Feral mallards chicken ducks tamies
 

across the river

Senior Member
Some mallards migrate. Some are resident same as the geese. Not sure why you feel a resident bird wouldn't nest on the lake of there choosing. I'm in North Georgia and there are ducks and geese that will nest in the coming months and will raise young.
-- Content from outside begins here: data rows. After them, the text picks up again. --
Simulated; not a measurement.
{"formula": "CoRuGaAl", "space_group": "F-43m", "property": "plasma frequency and Fermi velocity", "method": {"name": "r²SCAN", "program": "The DFT code and BoltzTraP2 26.3.1", "known_error": "In our tests on 28 metals, its plasma frequencies missed the measured ones by 13% in the median and were mostly too high, most of all in the magnets Fe and FeSn, at 1.7 and 2.6 times the measured."}, "notes": ["BoltzTraP2 interpolated the bands from 213 irreducible k-points. The sums over the Fermi surface are at 300 K, without spin–orbit coupling, averaged over magnetic domains. The plasma frequency is Drude's, unscreened. All electrons are taken to have one mean free path λ, which isn't calculated. Correlations that make electrons heavier are left out.", "These are the figures of the magnetic order that is given, and can change much with that order.", "The remaining notes are on the crystal's structure and ground state.", "r²SCAN puts the magnetic metals Cr, Fe and Co too low in energy beside many of their compounds, so one that has been made can seem unstable, most of all where that element is among its competing phases."], "caution": "The crystal's structure or ground state is in some doubt; see the notes after the results.", "values": {"plasma_frequency_eV": 5.07, "rms_fermi_velocity_1e5_m_per_s": 6.9, "resistivity_times_mean_free_path_1e-16_ohm_m2": 13.5}, "structure": {"cell": {"a": 5.854}, "sites": [["Co", "4a", 0, 0, 0], ["Ru", "4b", 0.5, 0.5, 0.5], ["Ga", "4c", 0.25, 0.25, 0.25], ["Al", "4d", 0.75, 0.75, 0.75]], "relaxed_in": "r²SCAN", "starting_structure": "a calculated one from the Alexandria database"}, "ground_state": {"method": "r²SCAN", "program": "dft", "energy_above_hull_meV_per_atom": 32, "magnetic_order": "antiferromagnetic"}, "notes_on_the_results": {"notes": ["On their own k-mesh, these sums have 0.26 states per eV and atom at the Fermi level.", "The remaining notes are on the crystal's structure and ground state.", "Only some starts reach its moments, and DFT often gives such a metal moments that the real one lacks, so this one's may not be real."]}, "run_times": {"this_property": ["r²SCAN single point with band energies, 3 runs (8 atoms, 2,048 k-points, spin-polarised): from 22 s (bands at 98 k-points) to 26 s (bands at 213 k-points) on 16 vCPUs (AMD EPYC), summing to 72 s.", "BoltzTraP2, band interpolation and Boltzmann transport, 2 runs (8 atoms, 12 bands): 10 s (98 irreducible k-points) and 15 s (213 irreducible k-points) on 4 vCPUs (AMD EPYC).", "Together these used 21 vCPU-minutes."]}}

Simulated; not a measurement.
{"formula": "SbPO2F6", "space_group": "P-1", "property": "spin–orbit splittings at the band edges", "method": {"name": "r²SCAN with spin–orbit coupling", "program": "dft", "known_error": "In our tests on 11 semiconductors with no atom heavier than tellurium, r²SCAN's split-off energies were typically 5% under the measured ones (in Carrier and Wei, arXiv:cond-mat/0403409), while its gaps are usually too narrow, and its spin splittings have had only one test against measurement (Sakano et al., arXiv:1205.3005)."}, "notes": ["The bands, and so the gap, were made self-consistent with spin–orbit coupling, with no atom moved.", "The crystal has an inversion, which with time reversal keeps every level twofold, so no band's spins are split.", "Coordinates of k are in the reciprocal axes of the conventional cell.", "The remaining notes are on the crystal's structure and ground state.", "In a crystal of molecules, the gap in r²SCAN+rVV10 was typically 35 to 45% narrower than by G₀W₀ in our tests."], "values": {"r²SCAN_gap_without_the_coupling_eV": 5.63, "r²SCAN_gap_with_the_coupling_eV": 5.63, "valence_top_at": "near k = (0.04, −0.42, 0.1)", "conduction_bottom_at": "Γ", "valence_spin_splitting_meV": 0, "valence_spin_splitting_coefficient_α_eV_Å": 0, "conduction_spin_splitting_meV": 0, "conduction_spin_splitting_coefficient_α_eV_Å": 0}, "structure": {"cell": {"a": 5.412, "b": 7.226, "c": 7.145, "alpha": 87.62, "beta": 77.6, "gamma": 84.26}, "sites": [["Sb", "2i", 0.0843, 0.2386, 0.2496], ["P", "2i", 0.2735, 0.8032, 0.3289], ["O", "2i", 0.054, 0.7263, 0.4664], ["O", "2i", 0.2885, 0.0099, 0.3263], ["F", "2i", 0.1126, 0.5476, 0.8038], ["F", "2i", 0.1801, 0.9138, 0.7432], ["F", "2i", 0.2277, 0.1845, -0.0064], ["F", "2i", 0.2657, 0.7388, 0.1315], ["F", "2i", 0.3512, 0.3724, 0.2778], ["F", "2i", 0.4781, 0.2862, 0.6314]], "relaxed_in": "r²SCAN+rVV10", "starting_structure": "a calculated one from the Materials Project"}, "ground_state": {"method": "r²SCAN+rVV10", "program": "dft", "energy_above_hull_meV_per_atom": 0, "magnetic_order": "none"}, "notes_on_the_results": {"notes": ["Without the coupling, neither edge is a threefold level that lies clear of the other bands, so no split-off energy is given."]}, "run_times": {"this_property": ["r²SCAN single point (20 atoms, 40 k-points): 17 s on 4 vCPUs (Intel Xeon 6975P-C).", "r²SCAN single point (20 atoms, 160 k-points): 3 s on one H100 GPU.", "r²SCAN single point with band energies (20 atoms, 40 k-points, bands at 154 k-points): 17 s on 16 vCPUs (AMD EPYC).", "r²SCAN single point with band energies (20 atoms, 40 k-points, bands at 30 k-points): 15 s on 4 vCPUs (AMD EPYC 9R45).", "r²SCAN+SOC single point with band energies (20 atoms, 40 k-points, with a search for the band edges over many further k-points): 22 s on 16 vCPUs (AMD EPYC).", "Together these used 13 vCPU-minutes and 3 s of an H100."]}}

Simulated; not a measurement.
{"formula": "Na4Er3BiS8", "space_group": "R-3m", "property": "band gap", "method": {"name": "HSE06, without phonons or spin–orbit coupling, but for the values that name the coupling", "program": "our DFT code", "known_error": "In our tests on 56 compounds of Tl, Pb or Bi, HSE06 without spin–orbit coupling missed the measured gap by 0.5 eV on average, and was usually too wide."}, "notes": ["Whether the gap is direct is left open, since the calculated cell is nearly 4 copies of a smaller one, whose bands it folds together.", "Real 4f levels can lie within the gap, and absorb light below it.", "In our tests on 16 gaps under 4 eV, HSE06 with the coupling was 0.2 eV narrower than measured on average, and it can be 1 eV narrower in an ionic crystal.", "The remaining notes are on the crystal's structure and ground state.", "Er is calculated as trivalent, with its 4f electrons held in the core, so their moment and levels are left out. Its PAW file is pslibrary's, regenerated with an added f projector that was set by agreement with VASP.", "The ground state's values with spin–orbit coupling are our DFT code's without it, plus the changes that VASP finds in r²SCAN, since our DFT code can't add it with our PAW files that hold 4f electrons in the core."], "caution": "The crystal's structure or ground state is in some doubt; see the notes after the results.", "structure": {"cell": {"a": 7.934, "c": 19.882}, "sites": [["Na", "3a", 0, 0, 0], ["Na", "9e", 0.5, 0, 0], ["Er", "9d", 0.5, 0, 0.5], ["Bi", "3b", 0, 0, 0.5], ["S", "6c", 0, 0, 0.2417], ["S", "18h", 0.1624, 0.8376, 0.0901]], "relaxed_in": "r²SCAN", "starting_structure": "a calculated one from the Alexandria database"}, "values": {"band_gap_eV": 3.2, "gap_type": null, "least_direct_gap_eV": null}, "ground_state": {"method": "r²SCAN", "program": "our DFT code", "energy_above_hull_meV_per_atom": 2, "band_gap_eV": 2.76, "magnetic_order_without_4f_moments": "none"}, "notes_on_the_results": {"notes": ["The gap with spin–orbit coupling is HSE06's, less the 0.22 eV that the coupling takes from the gap in VASP's r²SCAN on this structure. That is only an estimate, and may be too wide, since VASP's band edges weren't searched for. The coupling can't be added in our DFT code, since our PAW files with 4f electrons in the core are only scalar-relativistic.", "The remaining notes are on the crystal's structure and ground state.", "The ground state's band edges weren't searched for again with spin–orbit coupling, so its gap with that may be too wide."]}, "run_times": {"this_property": ["Our DFT code, HSE06 single point with band energies (16 atoms, 3×3×3 k-mesh, bands at 4 k-points): 2.8 min on 16 vCPUs (Intel Xeon)."]}}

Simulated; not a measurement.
{"formula": "YbNi2", "space_group": "Fd-3m", "property": "Bader charges", "method": {"name": "r²SCAN, with Bader's analysis of the density", "program": "our DFT code", "known_error": "In our tests on over 100 crystals, our DFT code's and VASP's mean charges of an element differed by 0.01 e in the median, and by about 0.3 e at most, in perchlorates, where our DFT code's match a calculation with all the electrons."}, "notes": ["A Bader charge is not an oxidation state: in a salt it's usually smaller, and in an alloy it also counts how the atoms share the space.", "Our own script averages the atoms' charges, and gives any maximum of the density on a bond between two like atoms of a non-metal or metalloid to those atoms.", "Electrons between the atoms, as in an electride, count as an atom's unless the density has a maximum there.", "The values leave out spin–orbit coupling.", "The remaining notes are on the crystal's structure and ground state.", "r²SCAN binds trivalent Yb too weakly, by about 0.6 eV for each Yb atom beyond its usual error, and divalent YbCl₂ by 0.4, in our tests against measurement. It also puts Yb's filled 4f levels too high, which narrows the gap of a compound of divalent Yb or closes it."], "caution": "The crystal's structure or ground state is in some doubt; see the notes after the results.", "values": {"mean_charges_e": {"Yb": 1.24, "Ni": -0.62}, "mean_basin_volumes_Å3": {"Yb": 14.5, "Ni": 14.7}}, "structure": {"origin_choice": 2, "cell": {"a": 7.051}, "sites": [["Yb", "8a", 0.125, 0.125, 0.125], ["Ni", "16d", 0.5, 0.5, 0.5]], "relaxed_in": "r²SCAN", "starting_structure": "a measured one from the Crystallography Open Database"}, "ground_state": {"method": "r²SCAN", "program": "our DFT code", "energy_above_hull_meV_per_atom": 0, "magnetic_order": "ferromagnetic"}, "notes_on_the_results": {"notes": ["The remaining notes are on the crystal's structure and ground state.", "Learned potentials relaxed some other structures of this formula and put them higher, and DFT didn't calculate them, so one may still be lower.", "DFT often gives a metal weak moments that the real one lacks, so this one's may not be real.", "Spin–orbit coupling takes the ground state's density of states at the Fermi level from 1.66 to 2.73 per eV per atom. So large a change may come from a sharp peak, and is then unreliable."]}, "run_times": {"this_property": ["Our DFT code, r²SCAN single point with Bader charges (6 atoms, 1,024 k-points, spin-polarised): 68 s on 4 vCPUs (AMD EPYC)."]}}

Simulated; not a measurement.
{"formula": "Nb2Pt9Zn", "space_group": "P4/mmm", "property": "optical response and colour of a metal", "method": {"name": "r²SCAN", "program": "dft", "known_error": "In our tests on 21 metals, its reflectance near 633 nm missed the measured one by 4 percentage points in the median, but by 19 to 28 in copper, TiN and AuAl₂, and in an earlier test by 38 in VN."}, "notes": ["The spectrum is that of independent particles, without local fields or spin–orbit coupling. The free electrons' damping isn't calculated, but taken as 0.1 eV. The transitions between bands are smeared by 0.1 eV, and their lifetimes, which would smooth peaks and dips, are left out.", "A reflectance is a flat surface's at normal incidence, and the colour is that of its mirror reflection in daylight. They and ε are means over polarisations. The film is free-standing and has that mean ε, and the sunlight is AM1.5G. The sphere is far smaller than the wavelength, and a value for a range is a mean over photon energy. The dip is the lowest clear local minimum from 390 to 750 nm, and its place is only rough.", "The lowest plasmon is taken as the first energy at which ε₁ rises through zero with an ε₂ under 2, or under 5 if that zero is sharp."], "values": {"unscreened_plasma_energy_of_free_electrons_eV": 2.18, "polarisation_of_plasmon_and_onset": "none, as they are those of the mean ε", "lowest_plasmon_eV": null, "interband_onset_eV": null, "reflectance_percent": {"450 nm": 62, "550 nm": 60, "633 nm": 59, "650 nm": 59}, "permittivity_at_633_nm": {"ε1": 15, "ε2": 36}, "dip_in_reflectance": {"wavelength_nm": 690, "reflectance_percent": 58}, "interband_ε2": {"0.5 eV": 24, "0.75 eV": 37, "1 eV": 48, "1.25 eV": 40, "1.5 eV": 37, "2 eV": 36, "3 eV": 29, "5 eV": 8.0}, "colour_CIELAB": {"L*": 82, "a*": -2, "b*": -2, "C*": 3}, "sunlight_absorbed_by_an_opaque_piece_percent": 39, "daylight_through_a_10_nm_film_percent": 10, "width_of_hyperbolic_range_eV": 0.0, "absorption_of_a_small_sphere_in_water_um2_per_um3": {"400 to 700 nm": 7.0, "700 to 1350 nm": 2.6}, "mean_interband_ε2_from_800_to_2500_nm": 39}, "structure": {"cell": {"a": 3.96, "c": 11.788}, "sites": [["Nb", "2g", 0, 0, 0.3248], ["Pt", "1c", 0.5, 0.5, 0], ["Pt", "2e", 0, 0.5, 0.5], ["Pt", "2h", 0.5, 0.5, 0.3343], ["Pt", "4i", 0, 0.5, 0.1683], ["Zn", "1a", 0, 0, 0]], "relaxed_in": "r²SCAN", "starting_structure": "a calculated one from the Alexandria database"}, "ground_state": {"method": "r²SCAN", "program": "dft", "energy_above_hull_meV_per_atom": 23, "magnetic_order": "none"}, "notes_on_the_results": {"notes": ["The mean ε₁ first rises through zero at 0.26 eV, but with an ε₂ of 48 that is too damped to count as a plasmon. The mean ε has no plasmon up to 24 eV.", "Up to 8 eV, the mean ε₂ of the transitions between bands has local peaks of 48 at 1.0 eV and 42 at 2.4 eV. It is already over 1 at 0.3 eV, the lowest energy that is looked at, so no onset is given.", "At 633 nm, depending on the polarisation, it reflects 60% across c and 56% along c, a contrast of 4 points.", "The absorption of a small sphere of it in water has no strong, clear peak between 0.5 and 5 eV, but rises to 65 μm² per μm³ by 5 eV. The sphere's plasmon needs ε₁ near −3.5 and a small ε₂.", "From 2.45 eV to 2.82 eV, ε₁ is negative for one polarisation and positive for another. But to count as hyperbolic it has to be larger in size than ε₂ in both, and no such range is 0.05 eV wide. Within that stretch it comes nearest at 2.56 eV, where ε is −4.3 + 37i across c and 4.4 + 38i along c."]}, "run_times": {"this_property": ["r²SCAN single point with independent-particle optics (12 atoms, 324 k-points, 162-point k-mesh for the optics, 214 bands, k·p interpolation between the k-points): 2.5 min on 4 vCPUs (AMD EPYC)."]}}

There is no such thing as a resident mallard. If you have a mallard breeding and nesting in Georgia, it is feral and came from someone’s pond, a preserve, or is the offspring of some that did. “Resident” geese are essentially feral as well, as they are just offspring of what we’re essentially tammie geese released by the state 30-40 years ago. Any true descendants of wild birds are migratory. Even wooducks and hooded mergansers that actually do nest and hatch in Georgia migrate, and the birds that you have here in January aren’t the ones hatched here. “Resident” birds are feral birds. I’m not saying don’t shoot them, I’m just saying the chances of that being a federal band from Canada or South Dakota are slim to none.
 

NCHillbilly

Administrator
Staff member
Some mallards migrate. Some are resident same as the geese. Not sure why you feel a resident bird wouldn't nest on the lake of there choosing. I'm in North Georgia and there are ducks and geese that will nest in the coming months and will raise young.
The mallards that nest here in the south are not wild birds, they're feral descendants of pen-raised ducks. It is normal for wild wood ducks to nest here, for example, but not true wild, native mallards. They are migratory.
 

27metalman

Senior Member
What would you call Ringers that are still here in middle Ga as of this past weekend? I'm thinking they are not leaving and are going to stay... you flush em' and they circle and come right back. Got about a dozen or so.
 

Hunter/Mason

Senior Member
My neighbor just called me and told me where not to mow because she’s on a nest. My brother was fishing a pond in Monroe Co. last week and there were 3 pairs of GWT, on that pond still, and they wouldn’t leave.
 

across the river

Senior Member
What would you call Ringers that are still here in middle Ga as of this past weekend? I'm thinking they are not leaving and are going to stay... you flush em' and they circle and come right back. Got about a dozen or so.

I would call them running late, but they will be gone soon. When ducks are nesting they don't run in groups.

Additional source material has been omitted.